* TASK ITEM
Check each statement against the text on the Aligned Neural Topic Model below, answering yes if it agrees and no if it does not, and quote the deciding words exactly.
1. Existing models usually take the number of topics to stay the same over time.
2. ANTM divides the documents into time frames that do not overlap.
3. During a paradigm shift, the topic that was dominant before would become clearly less popular.

* TEXT SECTION
Research Assistant @ LIP6 | 06/23 - 09/23 | Paris, FR |
During my time as a Research Assistant at the LIP6 laboratory (Sorbonne University/CNRS), my work focused on the cutting edge of dynamic topic modeling. The central challenge was to move beyond static snapshots of topics and develop methods that could truly capture and interpret the evolution of concepts in large-scale text archives, such as scientific literature.
Investigating the Aligned Neural Topic Model (ANTM)
My primary focus was conducting an in-depth investigation of the Aligned Neural Topic Model (ANTM), a novel architecture designed to overcome the limitations of traditional dynamic topic models.
The Problem: Existing models often struggle to represent topic evolution accurately. They typically assume a fixed number of topics over time and use global clustering methods, which can obscure the emergence of new topics or the fading of old ones.
The Solution (ANTM): ANTM introduces a more flexible, algorithmic approach. Its core innovation is an Aligned Clustering process:
- Time-Aware Embeddings: It begins by using powerful language models to create contextual vector representations for all documents.
- Sliding Window & Local Clustering: The documents are segmented into overlapping time frames. Within each frame, ANTM performs local, density-based clustering (using UMAP and HDBSCAN) to identify topics relevant to that specific period. This allows the number of topics to naturally vary over time.
- Alignment: The model then intelligently aligns semantically similar topics across consecutive time frames, creating coherent “evolving topic” threads.
My work involved a deep dive into this framework, analyzing its components and contributing to the experiments that demonstrated its superior performance in generating more coherent and diverse topics compared to state-of-the-art baselines.
Detecting Paradigm Shifts in Scientific Literature
Building on the capabilities of ANTM, I proposed and developed a methodology to use topic evolution as a means to detect major paradigm shifts in scientific fields. For example, how could we automatically identify the pivotal moment when “Transformers” began to supersede “RNNs” in NLP research?
My approach leverages the rich, temporal output of ANTM to identify signatures of such shifts within a large corpus like arXiv:
- Topic Emergence & Growth: A paradigm shift is often signaled by the rapid emergence of a new, highly coherent topic that quickly gains popularity (i.e., a high volume of associated papers).
- Topic Decline: Simultaneously, the previously dominant topic in that domain would show a marked decline in popularity.
- Semantic Drift: In some cases, a shift can be observed as a significant change in the core keywords of an existing topic, indicating that the field is redefining itself around new concepts.
This research explored how these quantitative signals, derived from ANTM’s output, can serve as powerful, automated indicators of scientific revolution.
Links
- ANTM Paper (arXiv): 2302.01501
- GitHub Repository: ANTM-Investigations
Tools and Technologies
- Programming Language: Python
- Core Libraries: PyTorch, Hugging Face (Transformers), Scikit-learn
- Topic Modeling: ANTM framework, BERTopic
- Dimensionality Reduction & Clustering: UMAP, HDBSCAN

* EXCERPTED DATA
Machine-learning estimates for possibly hypothetical materials

* Lu(OH)2I [P2_1/m, monoclinic]: ML-r²SCAN+rVV10 high-frequency edge of the phonon DOS 3726 1/cm
* niobium oxide trifluoride (NbOF3) [Cmcm, orthorhombic]: ML-r²SCAN+rVV10 high-frequency edge of the phonon DOS 999 1/cm
* GaScSeO6 [P-31c, trigonal]: ML-r2SCAN high-frequency edge of the phonon DOS 778 1/cm
* SrBFrH4 [P2_13, cubic]: ML-r2SCAN high-frequency edge of the phonon DOS 2005 1/cm
* nickelic oxide (Ni2O3) [C2/c, monoclinic]: ML-r²SCAN+U high-frequency edge of the phonon DOS 677 1/cm
* ordered Ba0.5Ca0.5ZnCl4 [I-4, tetragonal]: ML-r2SCAN high-frequency edge of the phonon DOS 309 1/cm
* PaGaFe2Ni3O10 [P-1]: ML-r²SCAN+U high-frequency edge of the phonon DOS 722 1/cm
* BaAg8Hg8Pb3O16 [P2_1, monoclinic]: ML-r2SCAN high-frequency edge of the phonon DOS 649 1/cm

Estimates, from a fitted model

# ML-estimated fundamental gap [electronvolts]; ML-estimated volume per atom [Å³]; ML-estimated formation enthalpy [eV per atom]; ML-estimated Debye temperature [kelvin]; ML-estimated bulk modulus [GPa]
Ba2MoO5 (C2/m) | 3.55 16.23 -2.8 301 62
GaNaS<sub>4</sub>Sn | 2.78 25.2 -0.9 211 23
ordered Ca<sub>1.5</sub>Sr<sub>1.5</sub>ZrO<sub>6</sub> | 4.66 14.36 -3.3 481 110
Eu<sub>0.5</sub>La<sub>0.5</sub>CrO<sub>3</sub> (#62) | 1.88 11.45 -3.1 496 180
Tl<sub>3</sub>GaSe<sub>3</sub> | 1.33 28.7 -0.49 128 20
DyH<sub>2</sub>NO<sub>5</sub> | 4.62 9.99 -1.6 357 57
Cd<sub>2</sub>SeI<sub>2</sub> | 2.48 32.7 -0.69 133 23
Gd(AgS)<sub>3</sub> | 1.76 21.1 -0.9 198 61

Within ML-r2SCAN+rVV10, Sr₂Si₂Ge₂P₃ (space group C2/m) is found to have an atomisation energy per atom of 4.18 eV per atom. Within ML-DFT-HSE06, LuInCu₂Se₂Te₂ (space group P1) is found to have a R (below Eg) of 0.234. Within ML-DFT-r2SCAN, Al₂Sr₃Si₃ (space group Cmcm) is found to have an interband part of Im ε(ω) at a photon energy of 0.5 eV of 26.4. Al₂HgTe₄ (space group Pc) was studied in ML-r2SCAN and r2SCAN+rVV10, where its R (below Eg) equals 0.233. Within ML-DFT-r2SCAN, Ba3SrSn2 (space group Ibam) is found to have an estimated band gap volume deformation potential of 2.65 eV. Within ML-DFT-r2SCAN, Zn2In3 (space group Fdd2) is found to have an interband part of Im ε(ω) at a photon energy of 1.25 eV of 64. MoAlBiO₆ (space group Pmn2₁) was studied in ML-r2SCAN+rVV10, where its largest atomic magnetic moment equals 0.41 μB. Within ML-r2SCAN+rVV10, Hf(SeO3)2 (space group P21) is found to have an atomic volume of 15.2 Å^3/atom. Within ML-r2SCAN, against HSE06's band edges, a H interstitial defect (Hᵢ) in CuMg₂O₃ (space group P3̄m1) is found to have a deepest defect level measured from the nearest band edge of 0.79 eV. AuPt₂Ir (space group R3̄m) was studied in ML-DFT-r2SCAN, where its L* equals 88.1. TcGaH₂Br₈ (space group P1̄) was studied in ML-r2SCAN+rVV10, where its estimated lowest direct bandgap equals 0.74 eV. Within ML-r2SCAN+rVV10, PbBa₃S₄ (space group Cmmm) is found to have an estimated derivative of the smallest direct gap with respect to ln V of 2.51 eV.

CoGe2Zn in P4/mmm / ML-DFT-r2SCAN / elastic constant C11: 184 GPa
silver hexafluorotantalate in R-3, #148 / ML-DFT-r2SCAN / elastic constant C11: 15 GPa
ScC3Bi4 in R3m, #160 / ML-r2SCAN+rVV10 / elastic constant C11: 139 GPa
Cr4FeSeS6 in Amm2, #38 / ML-DFT-r2SCAN / elastic constant C11: 145 GPa
Nb3V3Te16PtRh in C2/m, #12 / ML-r2SCAN+rVV10 / elastic constant C11: 56 GPa
ordered Mg0.5Hg0.5O in C2/c, #15 / ML-DFT-r2SCAN / elastic constant C11: 161 GPa
LaIr4Hg8 in I4/mmm / ML-DFT-r2SCAN / elastic constant C11: 188 GPa
InSnAl2 in P63/mmc, #194 / ML-DFT-r2SCAN / elastic constant C11: 85 GPa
Neural-network predictions (not simulated directly):

According to ML-r2SCAN+rVV10, TlGdTe₂ (thallium gadolinium telluride) (space group R-3m) (remark: without LO-TO splitting) has an ω_max(Γ) of 135 cm^-1. According to ML-r²SCAN, intermetallic Co₂IrGa (space group Fm-3m) (remark: without LO-TO splitting) has an ω_max(Γ) of 234 cm^-1. At the ML-r²SCAN level, K2Cr2Ag4Mo4O21 (space group P-4m2) (remark: without LO-TO splitting) shows an ω_max(Γ) of 1002 cm^-1. At the ML-r2SCAN+U level, GaCrCoO₆ (gallium chromium cobalt oxide) (space group P4₂nm) (remark: without LO-TO splitting) shows an ω_max(Γ) of 787 cm^-1. According to ML-r2SCAN+U+rVV10, CaMn₃F₈ (calcium manganese fluoride) (space group R-3m) (remark: without LO-TO splitting) has an ω_max(Γ) of 446 cm^-1. According to ML-r²SCAN, CaSbO₂(O₂) (space group Cm) (remark: without LO-TO splitting) has an ω_max(Γ) of 846 cm^-1. At the ML-r2SCAN+U level, CsCr3O8 (space group P-3) (remark: without LO-TO splitting) shows an ω_max(Γ) of 1040 cm^-1. According to ML-r2SCANh, PtHg₂BS₄ (space group I-42m) (remark: without LO-TO splitting) has an ω_max(Γ) of 639 cm^-1. At the ML-r2SCAN+U level, Lu₂Ti₂Si₆Ni₃O₂₂ (space group P1) (remark: without LO-TO splitting) shows an ω_max(Γ) of 1106 cm^-1. At the ML-r2SCANh level, Na₈Pd₄TeS₇ (space group P1) (remark: without LO-TO splitting) shows an ω_max(Γ) of 340 cm^-1. At the ML-r2SCAN+U level, Na₂Ga₃Fe₂PO₁₂F₄ (space group P-1) (remark: without LO-TO splitting) shows an ω_max(Γ) of 1062 cm^-1. According to ML-r2SCAN+rVV10, CsAgIn₂Te₄ (cesium silver indium telluride) (space group P4₂) (remark: without LO-TO splitting) has an ω_max(Γ) of 182 cm^-1.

Predictions of a model fitted to DFT for known or invented materials (not calculations):

We ran ML-r²SCAN on a dilute Mn dopant in Hf in No. 194 and found that its enthalpy of dissolution of the solute from its elemental form is 0.42 eV.
We ran ML-r²SCAN on a dilute Ag dopant in bcc Ta and found that its enthalpy of dissolution of the solute from its elemental form is 1.00 eV.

A fitted model's guesses for possibly hypothetical materials

Calculations on CuZn(110) deposited on scheelite-type CaWO<sub>4</sub>(001) with ML-r2SCAN+rVV10 with HSE06 band edges yield an electron barrier of 1.20 eV.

Surrogate-model predictions for possibly hypothetical materials:

compound  symmetry  theory  result
BaIn4Ga2Bi6  P1  ML-r2SCAN meta-GGA  Poisson ratio 0.34
barium platinum aluminum phosphide BaPt<sub>2</sub>AlP  P2<sub>1</sub>/m, monoclinic  ML-r2SCAN meta-GGA  interband ε2 (1 eV) 22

* FINISHED EXERCISE
1. Yes: "They typically assume a fixed number of topics over time"
2. No: "The documents are segmented into overlapping time frames."
3. Yes: "the previously dominant topic in that domain would show a marked decline in popularity"